West Oakland activists expressed resolve to clear the air of soot and chemical pollutants first by rerouting the Cypress Freeway after its collapse, and second by limiting diesel air pollutants from trucks and ships at the neighboring Port of Oakland, the nation’s fifth largest container port, where half of the trading volume and value is with China.
The neighborhood campaigns gained significant technical and research assistance from the Oakland-based Pacific Institute, which is affiliated with Circle of Blue. In 2000, the well-regarded science and resource group helped to form the West Oakland Environmental Indicators Project to take careful measurements of the levels of pollutants and provide help in communicating the results.
As researchers involved in the indicators project brought forward evidence of the relationship between high levels of asthma in West Oakland children and soaring concentrations of soot and pollutants in the air, public pressure steadily built on highway authorities and the seaport.
–Scott Wentworth, energy engineer
City of Oakland
As part of our Global Choke Point project the China Environment Forum, a program of the Woodrow Wilson International Center for Scholars, and Circle of Blue are closely studying trends in energy and water supply and use in two Pacific port cities – Oakland and Shenzhen, China. The Choke Point: Cities project builds on five years of multimedia reporting and convening that examined the water-energy-food confrontations in China, Australia, the United States, India, Mongolia, and the Arabian Gulf.
Among United States port cities, few have met the challenge of responding to warmer, drier, more resource-scarce conditions as has Oakland.
Clearer Air
It took a while, but the Cypress Freeway was reconstructed further inland. In 2006, in large measure due to the activism in Oakland, the state approved new regulations to cut air pollution from state seaports. Three years later Oakland port directors announced the start of a $US 650 million program to cut soot and dust from diesel emissions by 85 percent by 2020.
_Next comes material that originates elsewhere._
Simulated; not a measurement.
{"material": "Pnma CoB(001) on P2₁/c La₂Si₂O₇(001)", "family": "metals on semiconductors and insulators", "design": {"substrate": "La2Si2O7", "film": "CoB", "fit": 1}, "method": "One abrupt interface between two stoichiometric slabs in vacuum, at 0 K, with the film strained to the substrate. Indices are on the axes of each space group's standard setting. Each crystal was relaxed beforehand in r²SCAN+rVV10 in VASP. The learned potential PET-MAD ranked its faces and endings, and with D3 chose the arrangement, and but for magnetic metals and some other magnets set the film's thinning and inner displacements and each slab's far face, which DFT holds as they are. r²SCAN+rVV10 in our DFT code (PAW, 480 eV, dipole correction) relaxed up to 6 Å on each side of the interface, and the same atoms of each slab alone, for up to three pairs of endings. The values are those of the pair with the highest work of separation less the cost of its two cuts, which is the potential's less what the bare slabs gain in DFT. Band edges are those of the unstrained bulk crystals in HSE06, plus any spin–orbit shift from r²SCAN in VASP, lined up by the atoms' potentials in each slab's middle, and followed to the interface along any field there.", "check_against_measurements": {"summary": "The barriers were compared with published measurements on 249 pairs, whatever face was measured and with a pair's two barriers related by its measured gap, and were 0.45 eV off for electrons and 0.53 for holes (root mean square), with the largest misses on wide gaps. Their differences between two substrates under one metal beat predicting none, though for electrons only narrowly without the gaps of over 5 eV, but those between two metals on one substrate didn't: they were 0.44 eV off against 0.38, though 70% of those measured at 0.2 eV or more had the right sign. The works were compared with those of 62 pairs, mostly from liquid drops on ceramics or glass and then raised by 28% (the median by which the solid metals' calculated surface energies exceed their liquids' measured surface tensions), and were 0.76 J/m² too high on average, most of all on nitrides, SiC and diamond, and their differences were worse than predicting none (1.04 against 0.54 J/m²). The dipole is unchecked. Where two metals' barriers were calculated to differ by 0.65 eV or more, the measured difference was typically a third of that, so a ranking of metals is the calculation's, and may not hold in real contacts. The 25 electron barriers that were calculated at 0.6 eV or less, with 1.5 eV or more for holes, were 0.5 eV too low on average. About a fifth of the library was added after this comparison: most of its magnets, ordered alloys and semimetals, every crystal of over 24 atoms, and those with Pr, Nd or a noble gas. Eleven electron barriers with those metals, seven of them Cr's, were then 0.77 eV off, or 0.43 without Cr on BN, which was 2.2 eV too low. Three more were stopped unfinished.", "properties": {"electron barrier": {"bar": "missed, with an error in a change of substrate of 0.63 eV, against a bar of 0.40 and 1.31 for predicting no change", "least_change_taken_as_resolved": "0.65 eV"}, "hole barrier": {"bar": "missed, with an error in a change of substrate of 0.80 eV, against a bar of 0.40 and 1.71 for predicting no change", "least_change_taken_as_resolved": "0.8 eV"}}, "failed": {"a barrier's change between two metals on one substrate": "an error of 0.44 eV, against a bar of 0.40 and 0.38 for predicting no change", "work of separation": "an error in a change of 1.04 J/m², against a bar of 0.45 and 0.54 for predicting no change"}}, "known_limit": "Against measurements of liquid metals on crystals with a gap, this method's works of separation did worse than predicting no change. They are those of ideal, clean faces, and can be many times the measured ones, above all on diamond, SiC and nitrides.", "warnings": ["Only those faces of La₂Si₂O₇ that have small cells were tried, so it may have one of lower energy.", "Nothing tests how far the two crystals would react in time, or whether this interface could be grown. Other faces, endings or oxygen contents can give very different values."], "caution": "Some of these results are doubtful; see the notes after them.", "substrate": {"formula": "La2Si2O7", "space_group": "P2_1/c", "lattice_lengths_A": [5.424, 8.746, 14.177], "face": "(001)", "cells_in_the_ending": 1, "outer_planes_before_relaxing": "LaO₂, SiO at 0.9 Å, LaO₂ at 2.1 Å, O₂ at 2.4 Å", "on_the_relaxed_bare_face": "each element's outermost atom lies at a depth of 0.0 Å for O, 0.4 Å for La and 0.7 Å for Si", "hse06_gap_eV": 6.95, "r2scan_rvv10_gap_without_spin_orbit_coupling_eV": 5.57, "spin_orbit_coupling_included": true, "bare_ionisation_energy_eV": 8.19, "bare_electron_affinity_eV": 1.24}, "film": {"formula": "CoB", "space_group": "Pnma", "lattice_lengths_A": [5.106, 3.041, 3.88], "face": "(001)", 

44.02], [1.26, 12.98, 43.28], [2.3, 10.95, 41.67], [1.26, 12.97, 40.82], [7.07, 15.01, 39.98], [1.25, 12.98, 38.38], [7.07, 15.02, 37.65], [2.3, 11.08, 36.74], [7.08, 15.04, 35.28], [2.53, 15.03, 34.29], [1.21, 13.09, 34.48], [2.97, 0.94, 44.92], [5.82, 12.94, 44.02], [4.78, 14.97, 43.28], [5.82, 12.94, 41.67], [4.78, 14.97, 40.82], [2.99, 1.05, 39.98], [4.78, 14.98, 38.39], [2.99, 1.06, 37.67], [5.82, 13.05, 36.73], [3.08, 1.17, 35.27], [5.34, 1.17, 34.38], [4.84, 15.09, 34.42], [6.86, 10.91, 44.92], [2.11, 6.96, 44.02], [1.08, 8.99, 43.28], [2.11, 6.96, 41.67], [1.07, 8.99, 40.82], [6.88, 11.02, 39.98], [1.06, 9.01, 38.39], [6.87, 11.02, 37.63], [2.1, 7.1, 36.86], [6.87, 11.06, 35.25], [2.25, 11.09, 34.24], [1.02, 9.09, 34.37], [3.53, 12.91, 44.92], [5.63, 8.95, 44.02], [4.6, 10.98, 43.28], [5.63, 8.95, 41.67], [4.59, 10.98, 40.82], [3.55, 13.02, 39.98], [4.59, 11.01, 38.39], [3.54, 13.03, 37.66], [5.62, 9.09, 36.71], [3.54, 13.1, 35.34], [5.76, 12.96, 34.26], [4.55, 11.04, 34.78], [3.34, 8.92, 44.92], [5.45, 4.96, 44.02], [4.41, 6.99, 43.28], [5.44, 4.96, 41.67], [4.4, 6.99, 40.82], [3.37, 9.03, 39.98], [4.38, 7.02, 38.39], [3.35, 9.05, 37.65], [5.46, 5.09, 36.78], [3.36, 9.02, 35.28], [5.57, 9.06, 34.22], [4.46, 7.04, 34.11]], "largest_force_eV_per_A": 0.077}, "notes_on_the_results": {"warnings": ["The joined cell has rearranged, moving an atom of S in Ag₃AsS₃ by 2.2 Å and an atom of H in PrH₂ by 1.5 Å, and another search could end elsewhere.", "The crystals have begun to react or mix, and the values include that. These atoms have lost at least half of their shortest bonds to their own crystal, and are bonded to the other: 2 Ag of Ag₃AsS₃ (from S to Pr) and 1 S of Ag₃AsS₃ (from Ag to Pr)."]}, "run_times": ["structure search with the learned potential PET-MAD and D3 (236 atoms): 2,343 s on 16 vCPUs (AMD EPYC).", "r²SCAN+rVV10 potentials and edges of a bulk crystal in our DFT code (14 atoms): 33 s on 16 vCPUs (AMD EPYC).", "HSE06 band edges of a bulk crystal in our DFT code (14 atoms): 117 s on 16 vCPUs (AMD EPYC).", "r²SCAN+rVV10 relaxation of a slab in our DFT code, 3 runs (96 to 236 atoms): 61 to 1,937 s each on 16 vCPUs (AMD EPYC).", "r²SCAN+rVV10 single point of a slab in our DFT code (236 atoms): 367 s on 60 vCPUs (AMD EPYC).", "r²SCAN+rVV10 single point of a slab in our DFT code, 2 runs (96 to 140 atoms): 53 to 221 s each on 16 vCPUs (AMD EPYC)."]}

The first step in the plan was to install strict emissions limits on trucks calling on the port. Under a $US 32 million state grant, truck owners were provided financial assistance to add filters and other pollution control equipment to their engines. Oakland also spent $US 60 million to install electric power hookups at port berths. No longer are ships that regularly visit the port allowed to operate with their diesel engines running while loading and unloading.
According to the Bay Area Air Quality Management District, installation of the shore power equipment cuts 11 tons of air pollutants and particulates annually at each of the 11 berths equipped for electricity. In 2014, researchers from the Lawrence Berkeley National Laboratory announced they had measured what they called “dramatic reductions” in diesel emissions at the seaport. The median emission rate from diesel trucks operating at the port declined 76 percent for black carbon, a major portion of diesel particulate matter and a pollutant linked to global warming.
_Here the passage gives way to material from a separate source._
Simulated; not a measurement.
{"formula": "AgAuSe", "space_group": "P2_1", "property": "lattice thermal conductivity", "of": {"temperature_K": 300}, "method": {"name": "the phonons' Boltzmann equation with three-phonon, four-phonon and isotope scattering but none by electrons, and wave-like tunnelling between branches, on forces from r²SCAN+rVV10", "program": "The DFT code, phono3py 4.13 and FourPhonon 1.3, with our own scripts for the force constants", "known_error": "In our test of r²SCAN near 300 K on 7 crystals with such strongly damped phonons, it was typically a factor of 1.4 from the measured value, and mostly too low. None of those was a metal or a magnet, or held hydrogen."}, "notes": ["The crystal is taken as perfectly ordered, and any mixing of its elements on one kind of site, as in a solid solution, would usually lower the conductivity, and greatly if their masses differ widely.", "The conductivity is a mean over directions, for the perfect lattice as it is at 0 K, whether or not that survives to this temperature.", "The force constants were fitted to the forces in 244 randomly displaced supercells, without the long-range forces of Born charges, which need a gap.", "The strongest bonds set the cubic forces' share, which says little of a loosely held atom.", "The carriers' medians are weighted by the heat that each mode carries, and that of the free path needn't be the product of the other two. These medians follow whichever modes still carry the heat, so more scattering can raise them.", "The carriers' speed along a direction is only its part that way, and the figures that name no direction are of the mean.", "Branches are counted from the lowest at each wavevector.", "The phonons' mesh has 2,145 wavevectors, and a listed mode's share of the heat is that of all its equivalent wavevectors together. The modes nearest Γ also stand for the longer waves that the mesh misses, so their shares, and those of the lowest frequencies, depend on the mesh. The four-phonon rates are sampled at random, so the lifetime and share of a mode that is scattered mostly that way can be far off.", "Tunnelling between branches is in the conductivity, and is left out of the shares of the heat and of the medians.", "The heat capacity and the diffusivity too are the vibrations' alone.", "The supercells' electrons are smeared by 0.2 eV, which weakens any anomaly that comes from the Fermi surface.", "Wavevectors q are in the reciprocal axes of the conventional cell.", "The values leave out spin–orbit coupling.", "The remaining notes are on the crystal's structure and ground state.", "r²SCAN+rVV10 puts Cu's and Ag's filled d levels too high, so such a compound's gap is typically 0.6 to 1.1 eV too narrow, and can close."], "caution": "Some of these results are doubtful; see the notes after them.", "structure": {"cell": {"a": 4.4, "b": 5.656, "c": 5.519, "beta": 98.65}, "sites": [["Ag", "2a", 0.0302, 0, 0.4419], ["Au", "2a", 0.0031, 0.8611, 0.9463], ["Se", "2a", 0.3564, 0.653, 0.2759]], "relaxed_in": "r²SCAN+rVV10", "starting_structure": "a calculated one from the Alexandria database"}, "values": {"conductivity_W_per_m_K": 0.7, "conductivity_by_axis_W_per_m_K": {"a": 0.39, "b": 0.91, "c": 0.79}, "isotopically_pure_conductivity_W_per_m_K": 0.7, "conductivity_in_100_nm_grains_W_per_m_K": 0.62, "conductivity_by_axis_within_one_100_nm_grain_W_per_m_K": {"a": 0.31, "b": 0.83, "c": 0.7}, "frequency_below_which_heat_is_carried_in_100_nm_grains_cm-1": {"50%": 30, "90%": 151}, "percent_of_heat_by_the_lowest_three_branches_in_100_nm_grains": 61, "lattice_thermal_diffusivity_mm2_per_s": 0.39, "isochoric_heat_capacity_MJ_per_m3_K": 1.78, "heat_carriers": {"median_free_path_nm": 5.9, "median_speed_km_per_s": 1.1, "median_lifetime_ps": 5.4, "percent_of_heat_capacity_that_carries_half_the_heat": 1.9}, "heat_carriers_along_the_best_direction": {"median_speed_km_per_s": 0.91, "median_lifetime_ps": 2.8, "percent_of_heat_capacity_that_carries_half_the_heat": 2.4}, "heat_carriers_along_the_worst_direction": {"median_speed_km_per_s": 0.79, "median_lifetime_ps": 13, "percent_of_heat_capacity_that_carries_half_the_heat": 0.31}, "frequency_below_which_heat_is_carried_cm-1": {"50%": 25, "90%": 141}, "percent_of_heat_by_frequency_cm-1": {"0 to 20": 37, "20 to 40": 29, "40 to 60": 14, "60 to 80": 4, "80 to 100": 4, "100 to 120": 2, "120 to 140": 0, "140 to 160": 3, "160 to 180": 2, "over 180": 4}, "percent_of_heat_by_branch": {"1": 26, "2": 24, "3": 16, "4": 2, "5": 6, "6": 6, "7 to 18": 20}, "modes_that_carry_the_most_heat": [{"branch": 2, "at": "q = (1/15, 0, 0)", "equivalent_wavevectors": 2, "frequency_cm-1": 6, "speed_km_per_s": 1.2, "lifetime_ps": 130, "percent_of_heat": 1.7}, {"branch": 2, "at": "q = (1/15, 1/11, 0)", "equivalent_wavevectors": 4, "frequency_cm-1": 11, "speed_km_per_s": 2.0, "lifetime_ps": 24, "percent_of_heat": 1.5}, {"branch": 3, "at": "q = (1/15, 1/11, 0)", "equivalent_wavevectors": 4, "frequency_cm-1": 18, "speed_km_per_s": 2.8, "lifetime_ps": 12, "percent_of_heat": 1.4}, {"branch": 3, "at": "q = (1/15, 0, 0)", "equivalent_wavevectors": 2, "frequency_cm-1": 10, "speed_km_per_s": 2.0, "lifetime_ps": 35, "percent_of_heat": 1.3}, {"branch": 1, "at": "q = (1/15, 1/11, −1/13)", "equivalent_wavevectors": 4, "frequency_cm-1": 10, "speed_km_per_s": 1.4, "lifetime_ps": 44, "percent_of_heat": 1.2}, {"branch": 2, "at": "q = (0, 0, 1/13)", "equivalent_wavevectors": 2, "frequency_cm-1": 9, "speed_km_per_s": 1.9, "lifetime_ps": 38, "percent_of_heat": 1.2}, {"branch": 3, "at": "q = (0, 0, 1/13)", "equivalent_wavevectors": 2, "frequency_cm-1": 14, "speed_km_per_s": 2.9, "lifetime_ps": 16, "percent_of_heat": 1.1}, {"branch": 3, "at": "q = (0, 1/11, 1/13)", "equivalent_wavevectors": 4, "frequency_cm-1": 23, "speed_km_per_s": 3.1, "lifetime_ps": 7.3, "percent_of_heat": 1.1}], "heat_capacity_weighted_anharmonic_linewidth_percent_of_frequency": 6.8, "cubic_forces_at_classical_thermal_displacements_percent_of_harmonic": 25, "four_phonon_percent_of_heat_carrying_phonons_scattering": 23, "tunnelling_percent_of_conductivity": 18}, "ground_state": {"method": "r²SCAN+rVV10", "program": "dft", "energy_above_hull_meV_per_atom": 59, "magnetic_order": "none"}, "notes_on_the_results": {"notes": ["In r²SCAN+rVV10 the crystal has no gap, or one of under 0.1 eV. Heat that electrons carry, which is most of a good metal's, is left out, and so is their scattering of phonons. In our test, InAs, InSb and black phosphorus, whose calculated gaps are under 0.1 eV, came within 13% of their measured conductivities. Cu, TiC and θ-TaN came within 15% of the lattice's part in published calculations that have that scattering, but W was 4 times as high. Al was about 2 to 3.5 times as high as published even without it. TiN, HfN, TaC and NbC, which were checked for their high values, were 4 to 9 times as high as published lattice parts.", "The conductivity would be 29% higher without four-phonon scattering, and unchanged in the relaxation-time approximation.", "Our own correction for the longest sound waves, which phono3py's mesh samples poorly, gives 8% of the conductivity.", "The grains' walls are taken to scatter every phonon. The conductivity in grains includes 0.13 W/(m K) of tunnelling, which was calculated again with the walls' scattering added to the modes' widths. The values by axis within one grain include tunnelling.", "Tunnelling isn't calculated again for the mean values without four-phonon scattering and with one isotope of each element, but is held at 0.13 W/(m K).", "By the fitted force constants, the lowest optical mode at Γ is 34 cm⁻¹, with 81% of its kinetic energy on Ag and 15% on Au; and the lowest mode of the waves that double the cell, at q = (0, 0, 1/2), is 21 cm⁻¹, moving the atoms mostly along a, with 70% of its kinetic energy on Ag and 26% on Se. Under 40 cm⁻¹ the fit can be off by tens of cm⁻¹, and can hide a weak instability. A mode can be low because its atoms are heavy, so these shares needn't show which atom is held most loosely.", "At 300 K its phonons are strongly damped. Heat then also shifts their frequencies, which is left out, and can change the value by a third or more.", "A separate calculation of its harmonic spectrum, by frozen waves, found no imaginary mode at its own wavevectors.", "The remaining notes are on the crystal's structure and ground state.", "Another structure of this formula, one from Alexandria in space group C2/m, lies 37 meV per atom below the crystal."]}, "run_times": {"this_property": ["Drawing of randomly displaced supercells: 1 s on 4 vCPUs (AMD EPYC).", "r²SCAN+rVV10 single point, 248 runs: from 13 s (24 atoms, 32 k-points) to 96 s (24 atoms, 45 k-points) on 16 vCPUs, summing to 2.2 h.", "phono3py and FourPhonon, phonon Boltzmann transport with three-phonon scattering and randomly sampled four-phonon processes, after a fit of force constants to given forces (6 atoms, 2,145 three-phonon q-points): 4.1 min on 16 vCPUs (AMD EPYC).", "Together these used 37 vCPU-hours."]}}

Dr. Thomas Kirchstetter, an adjunct professor at the University of California, Berkeley’s Department of Civil and Environmental Engineering, said that between 2009 and 2013 the average emission rate for nitrogen oxide, which leads to the creation of ozone and particulate matter, fell 53 percent.
“There’s no plug and play with this kind of work,” said Richard Sinkhoff, the port’s director of Environmental Programs and Planning. “It’s a design process. How do you take regulatory requirements and design a program to deliver the project’s goals? In this case it’s working.”
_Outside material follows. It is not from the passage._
that edge's shift.", "With r²SCAN, VASP also relaxed the states that are stable or nearly so in a larger supercell, of 144 atoms whose images lie 12.5 Å apart, and corrected them likewise. That changed their energies by +0.07 eV at +2, 0.00 eV at +1 with the hole trapped, +0.02 eV at 0, +0.02 eV at −1 and 0.00 eV at −2. The results include those changes, while the structures and the relaxation that follows a capture are the first cell's. Any other charge takes the change of the nearest one that was repeated without a trapped carrier. Counting from the valence-band top, the first cell alone gave (+2/0) at 0.85 eV; (0/−2) at 3.75 eV.", "The level (+2/0) takes more than one electron at once, but there the charge +1 lies 0.02 eV higher with its hole self-trapped (and its self-interaction taken out), so near that a negative U isn't shown. The level (0/−2) takes more than one electron at once (negative U), and there the charge −1 lies 0.23 eV higher.", "At a charge of 0, it has 6 O at 1.87 to 2.18 Å, where Zr had 7 O at 2.05 to 2.27 Å (of which 1 O is now 2.85 Å away). At a charge of +2, it has 6 O at 1.85 to 2.09 Å, where Zr had 7 O at 2.05 to 2.27 Å (of which 1 O is now 2.74 Å away), and lies 0.4 Å off the site, and one O atom has moved 1.1 Å off its site, and two O have formed a bond of 1.50 Å. At a charge of −2, it has 3 O at 1.93 to 2.05 Å, where Zr had 7 O at 2.05 to 2.27 Å (of which 4 O are now 2.54 to 2.67 Å away), and lies 0.3 Å off the site.", "At a charge of −2 the defect can capture a hole from the valence-band top, which frees 3.51 eV. The atoms then move, by 1.8 amu^½ Å in mass-weighted distance, and give 0.93 eV to phonons, so the emission peaks at 2.58 eV. Of that relaxation, 0.31 eV is the correction for the cell's size, mostly for the ions' polarisation beyond it. The motion and its forces are only those within the cell. By the forces that set off that motion, the phonons' mean energy is 66 meV, and so the Huang–Rhys factor is 14. That makes the band 0.58 eV wide at half its height in the cold, and 0.63 eV at 300 K. The two states' parabolas cross 1.8 eV up, which is the classical barrier to capture without light. Any error in HSE06's gap passes into these energies. This capture is at the level (−1/−2), 3.51 eV above the valence-band top and 1.70 eV below the conduction-band bottom. That isn't among the levels above, since the state at a charge of −1 misses being stable by 0.23 eV where it comes nearest. In that state, with one unpaired electron and 45% of the atoms' spin on one Ge, it has 4 O at 1.87 to 2.39 Å, where Zr had 7 O at 2.05 to 2.27 Å (of which 3 O are now 2.39 to 2.69 Å away), and lies 0.3 Å off the site. Stiff modes rule the phonons' mean energy, so the Huang–Rhys factor is a lower bound. The hole is taken from its band's edge, though by this method it first traps itself in this crystal, by 0.38 eV, which would lower the zero-phonon line by as much. In our tests of an earlier version of this method in GaN, emission peaks were 0.15 to 0.9 eV too low, or 4 to 26% of its gap.", "With the Fermi level at the valence-band top, the formation energy is 0.62 eV at a charge of +1. By these runs that charge is never stable.", "O₂ is taken as no richer than at 1000 K and 1 bar, and all else is at 0 K. With the Fermi level less than 0.11 eV above the valence-band top, or less than 0.76 eV below the conduction-band bottom, its energy is below zero, so it would form until it had pushed the Fermi level back.", "By this method, but for the move of the valence-band top to HSE06's, the last hole at a charge of +2 is bound hardly more deeply, if at all, than one that traps itself in the perfect crystal, which gains 0.38 eV with its self-interaction avoided. So it may belong or pass to the host, and that charge may not be stable. HSE06 often makes so wide a gap too narrow, by a few tenths of an eV or, in the widest, by over 2 eV, so levels may lie further from one edge or both than is given, and one just inside the true gap may be missed. The edges' error also passes into the formation energies of charged states, and of those with a shallow or localised carrier.", "The chemical potentials rest on energies at 0 K in r²SCAN, by our DFT code, of the elements, the host and any competing phases, each relaxed within its symmetry and searched for lower magnetic states in small cells. Those phases were picked from lists of known and predicted crystals by earlier calculations and learned potentials' estimates, so one may have been missed. Unmeasured cells that seem to be only the host with a little of the guest weren't counted.", "The formation energy depends only on the difference between the two chemical potentials, and other pairs may give the same.", "Between the charges +2 and 0 this Ge's Bader charge changes by only 0.04 e, so the carriers that make that difference probably lie mostly on the host's atoms."], "on HSE06": ["Our DFT code then relaxed the perfect cell and five of the defect's structures in HSE06, on the same lattice. The perfect cell's atoms moved by up to 0.01 Å, which gained 0.04 eV, and the defect's structures were given the same moves beforehand. The valence-band top is the perfect cell's highest level, moved by HSE06's step from its k-point to the true top. The gap of 5.27 eV is HSE06's by our DFT code on r²SCAN's structure, plus the 0.06 eV by which relaxing widened it at the cell's k-point.", "At each structure's end our DFT code searched for a lower electronic state, with the net spin free. The atoms were held in that search, so it can miss a state that is lower only once they have moved. For the states that count it found none more than 0.03 eV lower.", "With r²SCAN, VASP also relaxed the states that are stable or nearly so in a larger supercell, of 144 atoms whose images lie 12.5 Å apart, and corrected them likewise. That changed their energies by +0.07 eV at +2, 0.00 eV at +1, +0.02 eV at 0, +0.02 eV at −1 and 0.00 eV at −2. HSE06 wasn't run in that cell, and its energies at those charges are given the same changes. Any other charge takes the change of the nearest one that was repeated without a trapped carrier. Where its own hole is spread and not trapped, that state takes the change of the one without it.", "As the Fermi level rises through the gap, the defect's charge goes from +2 to 0, then −2. (+2/0) lies 1.03 eV above the valence-band top and 4.24 eV below the conduction-band bottom. It takes more than one electron at once (negative U), and there the charge +1 lies 0.39 eV higher. (0/−2) lies 3.77 eV above the valence-band top and 1.50 eV below the conduction-band bottom. It takes more than one electron at once (negative U), and there the charge −1 lies 0.26 eV higher.", "Counting from the valence-band top, the study from r²SCAN's energies, in HSE06's gap of 5.21 eV on r²SCAN's structure, has (+2/0) at 0.82 eV; (0/−2) at 3.74 eV.", "At a charge of 0, it has 6 O at 1.86 to 2.27 Å, where Zr had 7 O at 2.05 to 2.27 Å (of which 1 O is now 2.89 Å away). At a charge of +2, it has 6 O at 1.84 to 2.09 Å, where Zr had 7 O at 2.05 to 2.27 Å (of which 1 O is now 2.73 Å away), and lies 0.5 Å off the site, and one O atom has moved 1.1 Å off its site, and two O have formed a bond of 1.46 Å. At a charge of −2, it has 3 O at 1.94 to 2.04 Å, where Zr had 7 O at 2.05 to 2.27 Å (of which 4 O are now 2.60 to 2.71 Å away), and lies 0.3 Å off the site.", "The defect's own relaxation in HSE06 gained 0.05 eV at +2, 0.02 eV at +1, 0.04 eV at 0, 0.08 eV at −1 and 0.04 eV at −2.", "The following capture's numbers are only for information, and aren't settled, since one of its two states isn't counted as stable. At a charge of −2 the defect can capture a hole from the valence-band top, which frees 3.51 eV. The atoms then move, by 1.9 amu^½ Å in mass-weighted distance, and give 1.17 eV to phonons, so the emission peaks at 2.34 eV. Of that relaxation, 0.31 eV is the correction for the cell's size, mostly for the ions' polarisation beyond it. The motion and its forces are only those within the cell. By the forces that set off that motion, the phonons' mean energy is 66 meV, and so the Huang–Rhys factor is 18. That makes the band 0.65 eV wide at half its height in the cold, and 0.71 eV at 300 K. The two states' parabolas cross 1.2 eV up, which is the classical barrier to capture without light. Any error in HSE06's gap passes into these energies. This capture is at the level (−1/−2), 3.51 eV above the valence-band top and 1.76 eV below the conduction-band bottom. That isn't among the levels above, since the state at a charge of −1 misses being stable by 0.26 eV where it comes nearest. In that state, with one unpaired electron and 46% of the atoms' spin on one Ge, it has 3 O at 1.83 to 1.87 Å, where Zr had 7 O at 2.05 to 2.27 Å (of which 4 O are now 2.47 to 2.78 Å away), and lies 0.4 Å off the site.", "In the study in r²SCAN, but for the move of the valence-band top to HSE06's, the last hole at a charge of +2 is bound hardly more deeply, if at all, than one that traps itself in the perfect crystal, which gains 0.38 eV with its self-interaction avoided. So it may belong or pass to the host, and that charge may not be stable. HSE06 often makes so wide a gap too narrow, by a few tenths of an eV or, in the widest, by over 2 eV, so levels may lie further from one edge or both than is given, and one just inside the true gap may be missed."], "on DD-RSH-CAM": ["Our DFT code then relaxed the perfect cell and five of the defect's structures in DD-RSH-CAM, on the same lattice. The perfect cell's atoms moved by up to 0.06 Å, which gained 0.17 eV, and the defect's structures were given the same moves beforehand. The valence-band top is the perfect cell's highest level, moved by DD-RSH-CAM's step from its k-point to the true top. The gap of 6.29 eV is DD-RSH-CAM's by our DFT code on r²SCAN's structure, plus the 0.13 eV by which relaxing widened it at the cell's k-point. DD-RSH-CAM's share of exact exchange falls from 100% at short range to 21% at long range, which is the inverse of the crystal's electronic permittivity, and is half way between at 0.3 Å. Where a band edge is made of d levels whose shell isn't full, DD-RSH-CAM's gap can be far too wide: by 1 to 3 eV in the monoxides from MnO to NiO (Liu et al., 2020, J. Phys.: Condens. Matter 32, 015502). In our tests it is 0.7 eV too wide in TiO₂, whose shell is empty, and in LiCoO₂, whose cobalt has no moment, it is 6.5 eV where HSE06 gives 4.2.", "At each structure's end our DFT code searched for a lower electronic state, with the net spin free. The atoms were held in that search, so it can miss a state that is lower only once they have moved. For the states that count it found none more than 0.03 eV lower.", "With r²SCAN, VASP also relaxed the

It is working well enough, in fact, that West Oakland’s cleaner air is a factor in encouraging new home buyers in the neighborhood that features block after block of early 20th-century single family houses. Now concerns about change and gentrification have replaced pollution at the top of the list of neighborhood priorities.
Cleaner Water
The story of how West Oakland achieved cleaner air is consistent with so many other environmental goals that Oakland set and is meeting.
The Oakland government has elevated stormwater management, for instance, to a high public priority to stem water pollution. The Oakland seaport, which operates on more than 240 hectares (600 acres) and manages 30 kilometers (19 miles) of bay shoreline, approved an ordinance and started a program earlier this year to hold and treat stormwater draining off its land. By slowing the flow and directing it to storage basins and filtering equipment, the port will be able to keep trash and other contaminants from entering storm drains and San Francisco Bay.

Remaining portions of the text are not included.